Dinosaur poets

A fellow Open University student wrote in Dinosaur poets TM:

what is/are Poets

Can they die and emerge again

like Dinosaurians

?

which made me think of some of the First World War poets and haiku in response.

Brooke.  Grenfell.  Munro.
Owen.  Rosenberg.  Sorley.
Thomas.  Wilson.  Wyn. 

The Great War is history, and the poets above did not survive it.  But fragments of their work live on, typically preserved in stone, like the fossils of creatures who lived at a time before ours when great beasts roared across the earth, ripping gentler souls limb from limb in the quest for blood to spill and flesh to consume.

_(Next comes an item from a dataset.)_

{"formula": "ordered ZnSe0.25S0.75", "sg": "No. 215", "xc": "Stillinger-Weber (force field)", "max. Γ phonon freq. (computed cell) [1/cm]": 452.5, "mixing enthalpy with respect to F-43m ZnS and F-43m ZnSe [meV/atom]": 11.78}
{"formula": "MgCoO2", "sg": "Pmn21", "case": "(100) surface, 6.6 Å film", "xc": "PBE0", "remark": "not the ground state", "largest on-site spin moment [μB]": 2.475}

Which got me thinking about the metaphor of Hollywood B-movie dinosaurs as great monsters, roaring and killing like the great guns of the artillery blasting away at the soldiers in the trenches.

Children love to see reconstructed dinosaurs and stomp about roaring and pretending to be a T-Rex, chomping great chunks out of authority figures like parents and teachers and elder siblings.  Being so big and powerful that they can do as they like, ruling the earth.

Is this the childish, base desire that prompts people to like to watch war being made on the news?  Gore-porn as entertainment?  How advertisers are clamouring to get their products promoted alongside clips of people being beheaded, blown up, burning alive, shot and gently rotting in the sun?  The advertisers and media know what we like.

Civilisation is a transparently thin veneer.